Better performance for latency-critical work
Energy savings for batch jobs
Balanced approach for mixed workloads

Cons:

Requires profiling and characterization
Need to identify workload class at runtime
Moderate complexity in implementation

Best for: Mixed HPC centers with diverse job types

Strategy 3: Dynamic Runtime Control¶

Runtime system adjusts frequency based on:

CPU utilization and workload signals
Memory bandwidth usage
Power budget remaining
Deadline/QoS requirements

Pros:

Highest potential for energy savings (20-40%)
Adapts automatically to workload changes
Respects power budgets dynamically

Cons:

Most complex to implement
Requires careful tuning of heuristics
May have overhead from monitoring

Best for: Advanced HPC centers with sophisticated workload management

Summary: Power Management Parameters¶

Parameter	Conservative	Aggressive	Notes
Governor	performance	ondemand	Depends on workload characteristics
Max Frequency	100%	70-80%	Significant power savings at cost
Turbo Boost	Enabled	Disabled	Disabling reduces power ~5-10%
C-states	Enabled	Enabled	Should always enable (minimal performance cost)
HWP	Enabled	Enabled	Always use if supported (improves responsiveness)
Uncore Frequency	100%	80-90%	Less impact than core frequency

The optimal settings depend on your specific workload, power budget, and performance requirements. Profiling and validation are essential for any production deployment.

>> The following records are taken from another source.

Computed values

Co2IrSi3 (P4/mmm) by WC -> density of states within about 0.2 eV of the Fermi energy 0.665 states/eV per atom
Sr6AlFeO2 (Fm-3m), -1.5% uniaxial strain along [111] by GGA-PBEsol -> density of states within about 0.2 eV of the Fermi energy 1.105 states/eV per atom, electron spin polarization in an energy window around E_F -60.61 %, maximum local spin moment 2.752 μ_B, strain energy 1.338 meV per atom, uniaxial normal stress (compression negative) -1.136 GPa
In2AuTi (P4/mmm), -3.6% uniaxial strain along [001] by HSE -> density of states within about 0.2 eV of the Fermi energy 0.420 states/eV per atom, ⟨v_F⟩ 5.235 10⁵ m/s, strain energy 8.794 meV per atom, uniaxial normal stress (compression negative) -4.130 GPa
PtHfSe3Te (P3m1), +1.5% biaxial strain in the (0001) plane by optB88-vdW -> density of states within about 0.2 eV of the Fermi energy 0.134 states/eV per atom, strain energy 4.716 meV per atom, average of the two in-plane principal stresses (tension taken as positive) 1.935 GPa
Zn2IrSr (R3m), -4.5% biaxial strain in the (0001) plane by DFT-LDA -> density of states within about 0.2 eV of the Fermi energy 0.413 states/eV per atom, ⟨v_F⟩ 4.043 10⁵ m/s
ordered Ge1.5Si1.5C (Cm) by MS0 -> density of states within about 0.2 eV of the Fermi energy 0.047 states/eV per atom
Sr3In4 (Immm) by r2SCAN+SOC -> density of states within about 0.2 eV of the Fermi energy 0.464 states/eV per atom
FeB2 (iron diboride) (P6/mmm), on the lattice of MoB2 by GGA-PBEsol -> density of states within about 0.2 eV of the Fermi energy 0.679 states/eV per atom, ⟨v_F⟩ 3.078 10⁵ m/s, electron spin polarization in an energy window around E_F -2.89 %, maximum local spin moment 2.624 μ_B
A15 IrV3, -1.5% uniaxial strain along [001] by GGA-PBEsol -> density of states within about 0.2 eV of the Fermi energy 0.665 states/eV per atom, strain energy 4.018 meV per atom, uniaxial normal stress (compression negative) -6.467 GPa
rock-salt AlAs (Fm-3m) by HSE -> density of states within about 0.2 eV of the Fermi energy 0.306 states/eV per atom, ⟨v_F⟩ 8.664 10⁵ m/s
Sn2Pd (Fm-3m) by GGA-PBEsol -> density of states within about 0.2 eV of the Fermi energy 0.383 states/eV per atom, ⟨v_F⟩ 9.646 10⁵ m/s, Voigt–Reuss–Hill shear modulus 22.63 GPa, polycrystalline Young's modulus (Hill) 62.81 GPa, second-order elastic constant C11 127.0 GPa, second-order elastic constant C12 76.18 GPa
GaZnY2 (Amm2) by r2SCAN+SOC -> density of states within about 0.2 eV of the Fermi energy 0.857 states/eV per atom, ⟨v_F⟩ 2.979 10⁵ m/s
NiMo3Nb4 (Pmmm) by GGA-PBEsol -> density of states within about 0.2 eV of the Fermi energy 0.933 states/eV per atom, Voigt–Reuss–Hill shear modulus 75.31 GPa, polycrystalline Young's modulus (Hill) 203.1 GPa, Hill-averaged Poisson ratio 0.348, polycrystalline longitudinal sound velocity 5.854 km s⁻¹, transverse elastic wave velocity in the polycrystal 2.826 km s⁻¹
MnCr2Zr (F-43m) by BEEF-vdW -> density of states within about 0.2 eV of the Fermi energy 0.800 states/eV per atom, ⟨v_F⟩ 3.602 10⁵ m/s, Voigt–Reuss–Hill shear modulus 64.47 GPa, polycrystalline Young's modulus (Hill) 173.6 GPa, second-order elastic constant C11 352.2 GPa, second-order elastic constant C12 105.5 GPa
Cd4Li5 (P-3m1), on the lattice of Li5In4 by HSE -> density of states within about 0.2 eV of the Fermi energy 0.337 states/eV per atom
Ru2LaGe2 (I4/mmm) by optB88-vdW -> density of states within about 0.2 eV of the Fermi energy 0.461 states/eV per atom
GaCa3O (Pm-3m), +1.6% biaxial strain in the (001) plane by GGA-PBEsol -> density of states within about 0.2 eV of the Fermi energy 0.708 states/eV per atom
Na2Te5 (C2/m) by GGA-PBEsol -> density of states within about 0.2 eV of the Fermi energy 0.148 states/eV per atom
NbZrSe4 (I-4m2), -0.5% uniaxial strain along [001] by GGA-PBEsol -> density of states within about 0.2 eV of the Fermi energy 0.388 states/eV per atom, directionally averaged bare plasma frequency 3.082 eV, Drude plasma frequency for light polarized in the basal plane 3.367 eV, ρ × λ (directional average) 24.93 10⁻¹⁶ Ω m², ρλ figure of merit for basal-plane transport 21.09 10⁻¹⁶ Ω m², product of resistivity and electron mean free path along the c direction 39.27 10⁻¹⁶ Ω m²
Ti2MoNi (P4/mmm) by r2SCAN+rVV10 -> density of states within about 0.2 eV of the Fermi energy 0.868 states/eV per atom, ⟨v_F⟩ 3.198 10⁵ m/s
NiMoNb2 (P4/mmm) by M06-SX -> density of states within about 0.2 eV of the Fermi energy 0.504 states/eV per atom, ⟨v_F⟩ 5.426 10⁵ m/s
La3Ga2 (I4/mmm), -1.5% biaxial strain in the (001) plane by SCAN+rVV10 -> density of states within about 0.2 eV of the Fermi energy 1.004 states/eV per atom, strain energy 1.998 meV per atom, average of the two in-plane principal stresses (tension taken as positive) -0.713 GPa
V4MoC4 (I4/m) by SG4 -> density of states within about 0.2 eV of the Fermi energy 0.472 states/eV per atom
Y3PdZn2 (P-3m1) by OFR2 -> density of states within about 0.2 eV of the Fermi energy 0.545 states/eV per atom
Sr2Ag3In (Cm), at 1 GPa by DFT-LDA -> density of states within about 0.2 eV of the Fermi energy 0.595 states/eV per atom
GaIrCaSi (R3m) by GGA-PBEsol -> density of states within about 0.2 eV of the Fermi energy 0.487 states/eV per atom, ⟨v_F⟩ 6.174 10⁵ m/s, Voigt–Reuss–Hill shear modulus 42.78 GPa, polycrystalline Young's modulus (Hill) 111.0 GPa, second-order elastic constant C11 193.2 GPa, second-order elastic constant C12 105.1 GPa
Ga2Cd3ZnSr2Si2 (C2) by HISS -> density of states within about 0.2 eV of the Fermi energy 0.193 states/eV per atom
Au2TlSb (Pm) by GGA-PBEsol -> density of states within about 0.2 eV of the Fermi energy 0.363 states/eV per atom, Voigt–Reuss–Hill shear modulus 17.02 GPa, polycrystalline Young's modulus (Hill) 47.79 GPa, Hill-averaged Poisson ratio 0.404, polycrystalline longitudinal sound velocity 2.807 km s⁻¹, transverse elastic wave velocity in the polycrystal 1.125 km s⁻¹
L12 SnNi3 by SOGGA -> density of states within about 0.2 eV of the Fermi energy 0.694 states/eV per atom, ⟨v_F⟩ 1.511 10⁵ m/s, directionally averaged bare plasma frequency 1.728 eV, ρ × λ (directional average) 26.44 10⁻¹⁶ Ω m²
PbGeSi4 (P3m1) by GGA-PBEsol -> density of states within about 0.2 eV of the Fermi energy 0.142 states/eV per atom, Voigt–Reuss–Hill shear modulus 37.13 GPa, polycrystalline Young's modulus (Hill) 94.21 GPa, second-order elastic constant C11 117.5 GPa, second-order elastic constant C12 46.81 GPa, second-order elastic constant C13 35.56 GPa
Ti2Zr2GeSi (P4mm) by HISS -> density of states within about 0.2 eV of the Fermi energy 0.612 states/eV per atom, Voigt–Reuss–Hill shear modulus 69.61 GPa, polycrystalline Young's modulus (Hill) 179.9 GPa, second-order elastic constant C11 207.1 GPa, second-order elastic constant C12 104.8 GPa, second-order elastic constant C13 96.97 GPa
BiTl4Sb3 (I4/mmm) by v2-sregTM -> density of states within about 0.2 eV of the Fermi energy 0.532 states/eV per atom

Case Study: Energy-Aware HPC - RIKEN Fugaku¶

System Overview¶

Ranking: #1 in Top500 since June 2020

Processor: Fujitsu A64FX

48 compute cores + 4 assistant cores (OS daemon and MPI offload)
No TDP, no nominal frequency → no traditional turbo concept
Available frequencies: 1.6, 1.8, 2.0, or 2.2 GHz

User-Controlled Power Options¶

Power mode (scheduler option):

Normal - 2.0 GHz frequency (baseline)
Boost - 2.2 GHz frequency (performance)
ECO - 2.0 GHz + use one of two FPU units only + reduces standby power
Boost ECO - 2.2 GHz + FPU unit elimination

Core retention (ON/OFF):

When enabled: Eliminates standby power for idle CPU cores
Significant power savings for workloads that don’t utilize all cores

Reference: https://sites.google.com/view/rikenfugakushowcase/home

Summary: Episode 1 Learning Outcomes¶

After completing this episode, you should be able to:

Implement power management - Use sysfs and MSR interfaces to control CPU frequencies
Select appropriate governors - Choose scaling policies based on workload characteristics
Understand hardware mechanisms - Explain HWP, RAPL, turbo boost, and other hardware features
Design runtime systems - Create algorithms for automatic power optimization
Evaluate trade-offs - Balance performance, power, and reliability constraints
Apply best practices - Implement fixed, per-application, or dynamic power strategies
Analyze real systems - Understand power management in production HPC systems

Assessment: You should now be able to profile a workload, design a power management strategy, and implement it on an HPC system while respecting power budgets and performance requirements.